**Directions for this task:** Begin with the first line of the entries below. Copy each line exactly, stopping after the one that contains "Na 0.536 12.214 4.193".

(Data items)
O 1.283 4.648 1.849
O 1.283 12.404 1.858
O 1.222 8.502 2.024
Ti 5.706 4.742 2.081
Ti 5.683 8.509 2.119
Na 2.981 6.478 2.62
Na 3.004 10.499 2.615
Na 2.8 14.287 2.566
O 7.732 4.758 2.721
O 7.675 8.511 2.654
Na 2.848 2.376 2.827
O 5.29 4.827 3.756
O 5.327 8.517 3.819
O 5.286 12.206 3.76
Na 6.786 2.86 4.139
Na 0.529 4.834 4.168
Na 6.936 6.692 4.2
Na 6.919 10.333 4.21
Na 0.536 12.214 4.193
Na 0.547 8.508 4.273
O 2.336 3.56 4.545
O 2.342 13.513 4.526
O 2.191 6.642 4.678
O 2.194 10.385 4.67
Na 3.985 4.759 5.556
O -0.36 6.591 5.616
Na 4.012 8.509 5.612
O -0.358 10.42 5.613
Na 3.954 12.284 5.554
Na 4.507 0.954 5.761
Ti 1.66 6.572 6.337
Ti 1.655 10.445 6.328
O 6.054 2.805 6.474
O 6.054 14.215 6.476
O 6.156 6.652 6.563
O 6.154 10.367 6.566
O 1.484 8.505 6.716
O 1.513 4.729 6.822
O 3.438 2.803 6.97
Ti -1.363 6.612 7.119
O 3.466 6.649 7.092
O 3.463 10.358 7.089
O -1.211 8.507 7.601
Ti 4.836 2.837 8.057
Ti 4.951 6.617 8.086
Ti 4.939 10.405 8.088
O 0.506 6.627 8.224
O 5.09 4.719 8.462
O 5.116 8.51 8.52
O 5.085 12.304 8.458
Ti 0.745 8.51 8.568
O 6.81 2.815 9.021
O 6.836 6.603 9.108
O 6.836 10.417 9.111
Ti 7.005 4.696 9.592
O 2.201 8.496 9.614
Ti 7.002 12.326 9.598
Ti 6.984 8.508 9.673
O 4.183 6.609 10.015
O 4.181 10.413 10.007
Ti 3.966 8.512 10.427
Ti 3.977 4.714 10.462
O 5.995 4.689 11.092
O 5.95 8.507 11.152
O 3.476 8.543 12.086
Na 5.041 6.603 12.526

O in place of one Na atom (Na15O57Ti24, charge +2, atomic moments summing to 0.9 μB), loosely relaxed in r2SCAN:
96
Lattice="7.4035 0 8.3622 1.732 7.5696 -8.3762 -1.732 7.5696 8.3762" pbc="T T T"
Na 2.244 8.41 -4.166
O 3.869 6.497 -3.744
O 1.379 6.652 -2.696
O 1.542 10.353 -2.733
Ti 3.409 6.596 -2.084
Ti 3.389 10.345 -1.848
O 3.197 4.72 -1.624
O 3.238 8.48 -1.549
O 5.15 6.546 -1.266
Ti 0.428 10.392 -1.253
Ti 0.41 2.84 -1.205
Ti 0.407 6.613 -1.196
O 0.553 4.732 -0.666
O 0.584 12.268 -0.735
O 0.528 8.516 -0.642
Ti 6.649 6.66 -0.362
O 2.351 10.383 -0.154
O 2.304 2.825 -0.087
O 2.242 6.615 -0.083
O 6.892 8.511 0.114
Ti 2.506 4.737 0.272
Ti 2.504 8.452 0.337
Ti 2.509 12.316 0.272
O 3.981 4.76 1.248
Ti 8.766 8.492 1.23
O 3.989 12.296 1.236
O 3.958 8.485 1.315
O 5.93 6.628 1.588
O 5.91 10.384 1.628
O 1.363 12.288 1.817
O 1.359 0.918 1.854
O 1.348 4.672 1.889
O 1.288 8.549 1.907
Ti 5.765 4.778 2.056
Ti 5.787 8.495 2.098
Na 3.103 2.932 2.483
Na 3.048 14.149 2.616
O 7.753 4.705 2.699
O 7.753 8.487 2.728
Na 3.34 10.402 2.737
Na 3.414 6.588 2.795
O 5.217 4.828 3.7
O 5.225 8.471 3.735
O 5.199 12.234 3.717
O 4.576 1.745 3.984
Na 6.864 2.956 4.2
Na 0.496 4.834 4.236
Na 6.821 6.624 4.224
Na 0.615 8.516 4.201
Na 6.826 10.376 4.173
Na 0.587 12.263 4.166
O 2.516 2.386 4.642
O 2.217 6.643 4.644
O 2.188 10.42 4.64
O 3.62 1.493 4.82
O -0.303 6.635 5.64
Na 4.025 12.378 5.57
Na 4.318 4.694 5.729
Na 4.174 8.509 5.701
O -0.323 10.393 5.667
Ti 1.686 6.611 6.285
Ti 1.654 10.407 6.282
O 6.087 2.914 6.544
O 6.12 10.367 6.484
O 6.109 14.158 6.494
O 6.06 6.606 6.555
O 1.506 4.687 6.664
O 1.563 8.51 6.777
O 3.413 2.905 7.142
Ti -1.315 6.615 7.137
O 3.443 6.552 7.126
O 3.464 10.47 7.06
O -1.139 8.51 7.685
Ti 4.934 10.508 8.025
Ti 4.94 2.788 8.09
Ti 4.923 6.528 8.091
O 0.577 6.611 8.246
O 5.148 4.706 8.527
O 5.023 8.518 8.479
O 5.175 12.321 8.465
Ti 0.779 8.511 8.638
O 6.856 10.395 9.036
O 6.865 2.822 9.09
O 6.835 6.64 9.121
O 6.895 14.181 9.056
Ti 7.027 4.71 9.634
Ti 7.02 8.523 9.613
Ti 7.017 12.306 9.577
O 2.226 8.496 9.76
O 4.141 10.429 9.954
O 4.149 6.637 10.055
Ti 4.098 8.542 10.11
Ti 4.02 4.696 10.456
O 6.006 4.724 11.125
O 5.809 8.557 11.084
Na 5.124 6.508 12.567
Sb 10.878 4.511 -10.662
Sb 17.017 10.738 -10.694
Sb 4.523 10.875 -10.679
Sb 10.737 17.034 -10.698
Al 3.091 6.203 -9.254
Al 6.103 9.246 -9.28
Al 9.225 12.327 -9.256
Al 6.215 3.108 -9.227
Al 9.228 6.074 -9.244
Al 12.306 9.245 -9.239
Sb 10.774 7.667 -7.703
Sb 4.528 7.809 -7.668
Sb 7.672 10.782 -7.708
Sb 13.875 10.781 -7.698
Sb 10.772 13.879 -7.706
Sb 7.804 4.514 -7.598
Al 3.08 3.088 -6.155
Al 6.135 6.16 -6.212
Al 9.241 9.244 -6.167
Sb 4.625 4.628 -4.611
Sb 7.688 7.698 -4.631
Sb 10.78 10.779 -4.594

A periodic cell (Al27CSb26, charge -1), relaxed in DD-RSH-CAM:
54
Lattice="9.2372 0 -9.2372 0 9.2372 -9.2372 9.2372 9.2372 0" pbc="T T T"
Al 15.399 15.408 -18.458
Al 9.59 9.581 -18.122
Al 11.977 11.963 -18.134
Sb 13.772 13.774 -16.98
C 10.782 10.792 -16.935
Sb 17.026 17.03 -16.947
Al 11.967 9.579 -15.75
Al 9.579 11.961 -15.742
Al 9.227 6.176 -15.383
Al 6.178 9.229 -15.381
Al 15.365 12.323 -15.397
Al 12.32 15.358 -15.394
Sb 10.794 7.789 -13.946
Sb 13.767 10.75 -13.948
Sb 7.782 10.802 -13.942
Sb 10.735 13.775 -13.943
Sb 16.933 13.847 -13.857
Sb 13.85 16.927 -13.858
Al 12.319 12.326 -12.351
Al 9.237 3.09 -12.285
Al 12.303 6.171 -12.315
Al 3.095 9.23 -12.291
Al 9.225 9.227 -12.34
Al 15.398 9.269 -12.315
Al 6.164 12.314 -12.318
Al 9.254 15.406 -12.317
Al 15.396 15.39 -12.318
Sb 7.699 7.692 -10.773
Sb 13.859 7.712 -10.776
Sb 10.776 10.78 -10.793
Sb 7.703 13.866 -10.773
Sb 13.856 13.851 -10.781
Sb 10.82 4.537 -10.692
Sb 4.541 10.81 -10.695
Sb 17.025 10.756 -10.685
Sb 10.763 17.024 -10.689
Al 6.187 3.091 -9.241
Al 9.235 6.123 -9.243
Al 3.093 6.178 -9.248
Al 6.135 9.23 -9.249
Al 12.311 9.246 -9.232
Al 9.245 12.314 -9.233
Sb 7.784 4.537 -7.661
Sb 10.778 7.687 -7.7
Sb 4.534 7.787 -7.68
Sb 7.688 10.779 -7.701
Sb 13.87 10.781 -7.696
Sb 10.78 13.873 -7.697
Al 6.162 6.168 -6.17
Al 9.248 9.246 -6.164
Al 12.314 12.315 -6.16
Sb 4.617 4.63 -4.619
Sb 7.7 7.713 -4.618
Sb 10.782 10.781 -4.603

Relaxed structures from a DFT study of these cases:
- a single Mo adatom on hydroxylated α-Al2O3(0001), with 15.3 bridging OH per nm²
- a 2-atom Mo cluster on hydroxylated α-Al2O3(0001), with 15.3 bridging OH per nm²
- a 3-atom Mo cluster on hydroxylated α-Al2O3(0001), with 15.3 bridging OH per nm²
- a 4-atom Mo cluster on hydroxylated α-Al2O3(0001), with 15.3 bridging OH per nm²
- a 5-atom Mo cluster on hydroxylated α-Al2O3(0001), with 15.3 bridging OH per nm²
- a 6-atom Mo cluster on hydroxylated α-Al2O3(0001), with 15.3 bridging OH per nm²

They can include metastable forms and reference structures, such as a clean host or a free molecule. Learned potentials proposed many of the starting structures, and made any amorphous part.

A slab (Al49H21Mo4O84), relaxed in r2SCAN+rVV10 with the first 35 atoms held:
158
Lattice="12.5758 0 0 -6.2879 10.891 0 0 0 26" pbc="T T F"
Al 0.001 0 2
Al 8.085 1.556 2
Al 3.594 3.112 2
Al -0.897 4.668 2
Al 7.187 6.224 2
Al 2.696 7.78 2
Al -1.796 9.336 2
O 11.002 0.59 2.137
O 1.299 1.069 2.137
O 3.871 1.453 2.137
O 6.511 2.146 2.137
O 9.383 2.625 2.137
O -0.621 3.009 2.137
O 2.019 3.702 2.137
O 4.892 4.181 2.137
O 7.464 4.565 2.137
O -2.472 5.258 2.137
O 0.401 5.737 2.137
O 2.972 6.121 2.137
O 5.612 6.814 2.137
O -4.091 7.293 2.137
O -1.519 7.677 2.137
O 1.121 8.369 2.137
O 3.994 8.848 2.137
O 6.565 9.233 2.137
O -3.37 9.925 2.137
O -0.498 10.404 2.137
O 2.074 10.788 2.137
Al 5.39 1.038 3.002
Al 0.899 2.594 3.002
Al 8.984 4.149 3.002
Al 4.492 5.705 3.002
Al 0.001 7.261 3.002
Al -4.49 8.817 3.002
Al 3.594 10.373 3.002
Al 2.697 0.52 3.281
Al 10.781 2.076 3.281
Al 6.288 3.63 3.281
Al 1.797 5.187 3.281
Al -2.693 6.742 3.281
Al 5.39 8.299 3.279
Al 0.897 9.853 3.281
O 4.277 0.068 4.275
O 6.791 0.559 4.278
O 9.597 0.932 4.285
O -0.219 1.622 4.28
O 2.3 2.119 4.276
O 5.109 2.49 4.277
O 7.872 3.175 4.285
O 10.381 3.669 4.281
O 0.615 4.045 4.277
O 3.381 4.734 4.28
O 5.892 5.228 4.276
O 8.7 5.598 4.279
O -1.116 6.287 4.281
O 1.396 6.782 4.275
O 4.208 7.161 4.281
O 6.97 7.846 4.28
O -3.094 8.337 4.275
O -0.286 8.71 4.278
O 2.479 9.401 4.281
O 4.991 9.898 4.28
O -4.779 10.266 4.276
Al 0.002 0.003 5.146
Al 7.191 6.221 5.143
Al 2.687 7.774 5.15
Al 8.082 1.554 5.154
Al 3.6 3.113 5.157
Al -0.895 4.667 5.155
Al -1.798 9.336 5.15
Al 5.39 1.04 5.611
Al 0.906 2.602 5.61
Al 8.983 4.143 5.617
Al 4.488 5.703 5.612
Al -0.011 7.26 5.616
Al -4.488 8.818 5.605
Al 3.587 10.381 5.606
O 1.124 0.964 6.448
O -3.182 9.822 6.445
O 8.36 0.114 6.477
O 11.187 0.467 6.489
O 3.878 1.685 6.461
O 6.701 2.032 6.467
O 9.208 2.507 6.481
O -0.617 3.235 6.459
O 2.209 3.597 6.466
O 4.713 4.079 6.469
O 7.461 4.78 6.468
O -2.292 5.139 6.474
O 0.213 5.633 6.467
O 2.972 6.353 6.457
O 5.804 6.706 6.458
O 8.294 7.181 6.464
O -1.533 7.896 6.464
O 1.304 8.255 6.462
O 3.804 8.767 6.473
O 6.554 9.453 6.467
O -0.689 10.295 6.455
Al 5.376 8.295 7.338
Al 2.722 0.532 7.393
Al 10.804 2.076 7.381
Al 6.293 3.62 7.412
Al 1.8 5.192 7.395
Al -2.693 6.734 7.408
Al 0.866 9.838 7.384
Al 0.047 0.039 7.713
Al 8.07 1.561 7.722
Al 3.576 3.141 7.733
Al -0.92 4.689 7.729
Al 7.17 6.216 7.706
Al 2.678 7.807 7.728
Al -1.837 9.352 7.721
O 4.242 7.38 8.534
H 7.656 8.348 8.471
O -4.719 10.448 8.517
O 6.918 0.445 8.588
H 4.847 0.591 8.643
O 9.619 1.032 8.619
O -0.412 1.546 8.601
O 2.44 2.013 8.588
O 5.116 2.667 8.577
O 7.675 3.076 8.632
O 10.532 3.533 8.609
O 0.622 4.22 8.571
O 3.175 4.667 8.623
O 6.03 5.131 8.596
H 3.931 5.277 8.648
O 8.694 5.773 8.579
O -1.335 6.204 8.627
O 1.56 6.675 8.61
O 6.833 7.818 8.584
O -2.999 8.236 8.56
O -0.307 8.862 8.554
O 2.203 9.304 8.636
O -2.204 10.882 8.615
H 0.338 2.162 8.664
H 8.41 3.71 8.674
H -0.6 6.837 8.672
O 5.279 9.806 8.747
H 2.806 10.05 8.717
H 4.486 10.331 8.93
H -1.652 3.276 9.447
H 7.19 0.202 9.474
H 9.722 1.419 9.493
H 2.728 1.715 9.453
H 5.278 2.902 9.491
H 0.789 4.464 9.481
H 6.285 4.965 9.507
H 8.841 6.004 9.499
H 1.935 6.41 9.454
H 4.392 7.504 9.502
H -2.864 8.09 9.5
H -0.122 9.054 9.473
H -4.61 10.453 9.483
Mo 6.182 8.744 10.515
Mo 5.05 7.783 12.181
Mo -5.068 9.452 12.178
Mo 7.024 7.531 13.106

A slab (Al49H21Mo4O84), relaxed in r2SCAN+rVV10 with the first 35 atoms held:
158
Lattice="12.5758 0 0 -6.2879 10.891 0 0 0 26" pbc="T T F"
Al 0.001 0 2
Al 8.085 1.556 2
Al 3.594 3.112 2
Al -0.897 4.668 2
Al 7.187 6.224 2
Al 2.696 7.78 2
Al -1.796 9.336 2
O 11.002 0.59 2.137
O 1.299 1.069 2.137
O 3.871 1.453 2.137
O 6.511 2.146 2.137
O 9.383 2.625 2.137
O -0.621 3.009 2.137
O 2.019 3.702 2.137
O 4.892 4.181 2.137
O 7.464 4.565 2.137
O -2.472 5.258 2.137
O 0.401 5.737 2.137
O 2.972 6.121 2.137
O 5.612 6.814 2.137
O -4.091 7.293 2.137
O -1.519 7.677 2.137
O 1.121 8.369 2.137
O 3.994 8.848 2.137
O 6.565 9.233 2.137
O -3.37 9.925 2.137
O -0.498 10.404 2.137
O 2.074 10.788 2.137
Al 5.39 1.038 3.002
Al 0.899 2.594 3.002
Al 8.984 4.149 3.002
Al 4.492 5.705 3.002
Al 0.001 7.261 3.002
Al -4.49 8.817 3.002
Al 3.594 10.373 3.002
Al 2.697 0.52 3.281
Al 10.781 2.076 3.281
Al 6.288 3.631 3.282
Al 1.797 5.187 3.282
Al -2.693 6.742 3.281
Al 5.39 8.299 3.28
Al 0.897 9.853 3.281
O 4.277 0.068 4.275
O 6.791 0.558 4.278
O 9.597 0.932 4.285
O -0.218 1.621 4.28
O 2.3 2.118 4.277
O 5.109 2.49 4.278
O 7.872 3.175 4.285
O 10.381 3.669 4.281
O 0.615 4.045 4.278
O 3.38 4.735 4.281
O 5.892 5.229 4.278
O 8.7 5.598 4.279
O -1.116 6.286 4.281
O 1.396 6.781 4.275
O 4.208 7.161 4.282
O 6.97 7.846 4.279
O -3.094 8.337 4.275
O -0.286 8.71 4.278
O 2.478 9.401 4.281
O 4.992 9.897 4.28
O -4.778 10.266 4.276
Al 0.002 0.002 5.146
Al 7.192 6.222 5.143
Al -1.798 9.335 5.149
Al 8.082 1.553 5.154
Al 3.599 3.114 5.157
Al -0.896 4.666 5.155
Al 2.687 7.775 5.15
Al 5.388 1.04 5.61
Al 0.906 2.601 5.611
Al 8.983 4.143 5.617
Al 4.489 5.705 5.614
Al -0.011 7.259 5.616
Al -4.487 8.818 5.605
Al 3.587 10.381 5.606
O 1.123 0.963 6.449
O -3.181 9.824 6.443
O 8.36 0.113 6.476
O 11.188 0.468 6.485
O 3.878 1.686 6.462
O 6.7 2.031 6.467
O 9.207 2.506 6.48
O -0.617 3.234 6.46
O 2.208 3.598 6.467
O 4.713 4.079 6.469
O 7.46 4.779 6.467
O -2.293 5.138 6.474
O 0.213 5.632 6.468
O 2.971 6.353 6.459
O 5.804 6.71 6.464
O 8.292 7.181 6.464
O -1.534 7.896 6.464
O 1.303 8.255 6.462
O 3.803 8.765 6.473
O 6.558 9.45 6.465
O -0.689 10.295 6.455
Al 5.374 8.302 7.346
Al 2.722 0.532 7.394
Al 10.804 2.074 7.381
Al 6.292 3.619 7.41
Al 1.8 5.193 7.396
Al -2.694 6.732 7.409
Al 0.866 9.837 7.383
Al 0.046 0.035 7.713
Al 8.069 1.561 7.721
Al 3.576 3.142 7.734
Al -0.92 4.688 7.73
Al 7.169 6.212 7.704
Al 2.678 7.807 7.728
Al -1.837 9.352 7.72
O 4.24 7.378 8.541
H 7.668 8.336 8.476
O -4.719 10.451 8.519
O 6.917 0.445 8.587
H 4.847 0.591 8.644
O 9.616 1.03 8.616
O -0.416 1.54 8.606
O 2.439 2.014 8.588
O 5.116 2.665 8.575
O 7.674 3.076 8.631
O 10.531 3.531 8.608
O 0.621 4.219 8.572
O 3.175 4.667 8.625
O 6.028 5.128 8.594
H 3.93 5.279 8.649
O 8.692 5.771 8.581
O -1.336 6.203 8.627
O 1.559 6.676 8.611
O 6.842 7.811 8.601
O -3.004 8.238 8.551
O -0.307 8.862 8.554
O 2.205 9.307 8.636
O -2.204 10.88 8.616
H 0.335 2.156 8.668
H 8.409 3.71 8.675
H -0.602 6.838 8.672
O 5.285 9.787 8.721
H 2.8 10.061 8.708
H 4.482 10.288 8.914
H -1.655 3.276 9.448
H 7.19 0.201 9.474
H 9.722 1.416 9.49
H 2.722 1.718 9.456
H 5.281 2.899 9.489
H 0.788 4.46 9.483
H 6.296 4.966 9.502
H 8.819 6.022 9.499
H 1.931 6.411 9.456
H 4.387 7.516 9.506
H -2.911 8.106 9.499
H -0.121 9.051 9.472
H -4.607 10.448 9.485
Mo 6.251 8.673 10.533
Mo 5.184 7.611 12.179
Mo -4.896 9.232 12.171
Mo 5.901 9.257 13.434

A slab (Al49H21Mo4O84), relaxed in r2SCAN+rVV10 with the first 35 atoms held:
158
Lattice="12.5758 0 0 -6.2879 10.891 0 0 0 26" pbc="T T F"
Al 0.001 0 2
Al 8.085 1.556 2
Al 3.594 3.112 2
Al -0.897 4.668 2
Al 7.187 6.224 2
Al 2.696 7.78 2
Al -1.796 9.336 2
O 11.002 0.59 2.137
O 1.299 1.069 2.137
O 3.871 1.453 2.137
O 6.511 2.146 2.137
O 9.383 2.625 2.137
O -0.621 3.009 2.137
O 2.019 3.702 2.137
O 4.892 4.181 2.137
O 7.464 4.565 2.137
O -2.472 5.258 2.137
O 0.401 5.737 2.137
O 2.972 6.121 2.137
O 5.612 6.814 2.137
O -4.091 7.293 2.137
O -1.519 7.677 2.137
O 1.121 8.369 2.137
O 3.994 8.848 2.137
O 6.565 9.233 2.137
O -3.37 9.925 2.137
O -0.498 10.404 2.137
O 2.074 10.788 2.137
Al 5.39 1.038 3.002
Al 0.899 2.594 3.002
Al 8.984 4.149 3.002
Al 4.492 5.705 3.002
Al 0.001 7.261 3.002
Al -4.49 8.817 3.002
Al 3.594 10.373 3.002
Al 2.696 0.519 3.284
Al 10.78 2.076 3.283
Al 6.289 3.628 3.282
Al 1.796 5.185 3.281
Al -2.692 6.742 3.281
Al 5.391 8.301 3.277
Al 0.897 9.855 3.28
O 4.277 0.062 4.283
O 6.788 0.559 4.279
O 9.595 0.934 4.28
O -0.214 1.622 4.281
O 2.298 2.115 4.283
O 5.104 2.488 4.28
O 7.866 3.179 4.282
O 10.381 3.67 4.279
O 0.617 4.043 4.282
O 3.376 4.731 4.28
O 5.886 5.229 4.282
O 8.699 5.602 4.279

**Response below:**
O 1.283 4.648 1.849
O 1.283 12.404 1.858
O 1.222 8.502 2.024
Ti 5.706 4.742 2.081
Ti 5.683 8.509 2.119
Na 2.981 6.478 2.62
Na 3.004 10.499 2.615
Na 2.8 14.287 2.566
O 7.732 4.758 2.721
O 7.675 8.511 2.654
Na 2.848 2.376 2.827
O 5.29 4.827 3.756
O 5.327 8.517 3.819
O 5.286 12.206 3.76
Na 6.786 2.86 4.139
Na 0.529 4.834 4.168
Na 6.936 6.692 4.2
Na 6.919 10.333 4.21
Na 0.536 12.214 4.193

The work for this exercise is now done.